From Wands to Wealth: What Witchcraft Can Teach Us About Economics
As a multibillion-dollar industry, digital witchcraft isn’t immune from corruption and exploitation. It’s time we utilized it to shift our thinking about the economy in general.

In the United States, the market for magic is worth some $2.2 billion. Companies like Urban Outfitters and Sephora sell smudge sticks, healing crystals, and $42 witch starter packs while online trends like #witchtok have received upwards of 38 billion views. Coupled with the fact that the “witch is having a moment”, monetized social media accounts are making significant fiscal gains from occult chic content.

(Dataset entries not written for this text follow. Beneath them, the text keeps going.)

HfZrTi3N5 (R3m)

The starting structure is that of TiN (Fm-3m), with 1/5 of the Ti replaced by Hf and 1/5 of the Ti replaced by Zr in one ordered arrangement.

How was it computed?
We optimised the atoms and lattice with plane-wave r2SCAN in our DFT code, keeping the symmetry. For comparison we relaxed it with the machine-learned potential MACE-MPA-0, the hybrid HSE06 (our DFT code) and the hybrid HSE03 (our DFT code).

Computing times, on virtual CPUs of a shared Intel Xeon server
Method | k-points | One run
r2SCAN (our DFT code) | 12×12×12 | 1.9 min on 4 CPUs
r2SCAN (VASP) | 12×12×12 | not given
MS-PBEl (VASP) | 12×12×12 | not given
r2SCAN+SOC (our DFT code) | 12×12×12 | 2.4 min on 8 CPUs
HSE06 (our DFT code) | 11×11×11 | 90 s on 16 CPUs
HSE03 (our DFT code) | 11×11×11 | 98 s on 16 CPUs
MACE-MPA-0 | n/a | under 1 s on 1 CPU
One run is the wall time to compute the 10-atom cell from scratch, at fixed geometry with those k-points, plus any analysis of its bands, orbitals and charges, which differs between methods.

HSE06 tends to make a metal's bands too wide and its moments too large, so a GGA is often nearer to measurement. HSE03 tends to make a metal's bands too wide and its moments too large, so a GGA is often nearer to measurement. HSE03 is the screened hybrid HSE with about the range that was first printed for it, which is shorter than HSE06's. The density of states is a broadened average over interpolated bands, and can be 20% or more from the value at the Fermi level itself.

Where are the atoms?
data_HfZrTi3N5
_symmetry_space_group_name_H-M 'R3m'
_symmetry_Int_Tables_number 160
_cell_length_a 3.092
_cell_length_b 3.092
_cell_length_c 37.829
_cell_angle_alpha 90
_cell_angle_beta 90
_cell_angle_gamma 120
loop_
_atom_site_label
_atom_site_fract_x
_atom_site_fract_y
_atom_site_fract_z
N1 0 0 0.6981
N2 0 0 0.1059
N3 0 0 0.502
N4 0 0 0.8985
N5 0 0 0.2957
Ti1 0 0 0.8033
Ti2 0 0 0.2005
Ti3 0 0 0.5962
Zr1 0 0 0.4026
Hf1 0 0 0.9971

What is known of its stability?
At 0 K, PBEsol in our DFT code finds no imaginary vibration at the zone centre.

What does the calculation predict?
Method | Formation energy (eV/atom) | Bulk modulus (GPa) | Density of states within 0.4 eV of E_F (states/eV per atom)
r2SCAN | −1.896 | n/a | 0.38
MACE-MPA-0 | −1.755 | 261 | n/a
HSE06 | −1.780 | n/a | 0.31
HSE03 | n/a | n/a | 0.33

But the commodification of magic raises ethical concerns, especially when it attempts to replace authentic cultural practices with hollow and superficial performance.
Historically, the occult was often used as a tool for the marginalized. Many people turned to spiritual practice to cope with being ostracized—others to make self and collective improvement. Eventually, these practitioners (mostly women) were easily targeted for daring to transgress social conventions, speaking out against injustice, and refusing conformity. What started as a practice soon became an identity. Over time, witchcraft got caught up in the logic of capitalism, genocide, and empire building to become what we today loosely associate with occult practice. But its monetization is relatively new, and deserves scrutiny beyond the present.
Commodified magic, or magic that can be “packaged and sold” typically online, is the most recent example of this. Today, this magic can perpetuate harmful stereotypes and cultural appropriation by parodying, white washing, and generally profiting from a legacy of trauma while risking the erasure of original practices in favor of a commercialized façade. Given this, it’s important to question witchcraft as an aesthetic versus a practice. Doing so ensures that you avoid replicating the same colonization and theft visited on communities that turn to the practice in the first place. But drawing connections between online and historical witchcraft is also tricky since most of those historically persecuted weren’t actual witches and were instead falsely accused of a completely made-up crime.
The point is that forcing magic practice into the contemporary marketplace distracts from the occult’s true power and potential as a mechanism of self-discovery. The monetization of any identity is inherently damaging, largely because it forces one to transact in the marketplace of objects—which as some suggest, is always oppressive, especially for women—rather than that of ideas. How can we be free if we must consume products to access the self-understanding that witchcraft promises?
What’s more, most of the companies that fiscally capitalize on the occult are still largely run by white men. In this light, the occult has become another way for the powerful to subordinate and control. This argument isn’t immune from the formula that commodification plus appropriation equals financial colonialism, where the occult is often marketed as edgy and therefore trendy, suggesting a rise and fall in popularity based on social pressure rather than authenticity. That Sephora starter pack was eventually pulled from shelves after accusations of cultural appropriation.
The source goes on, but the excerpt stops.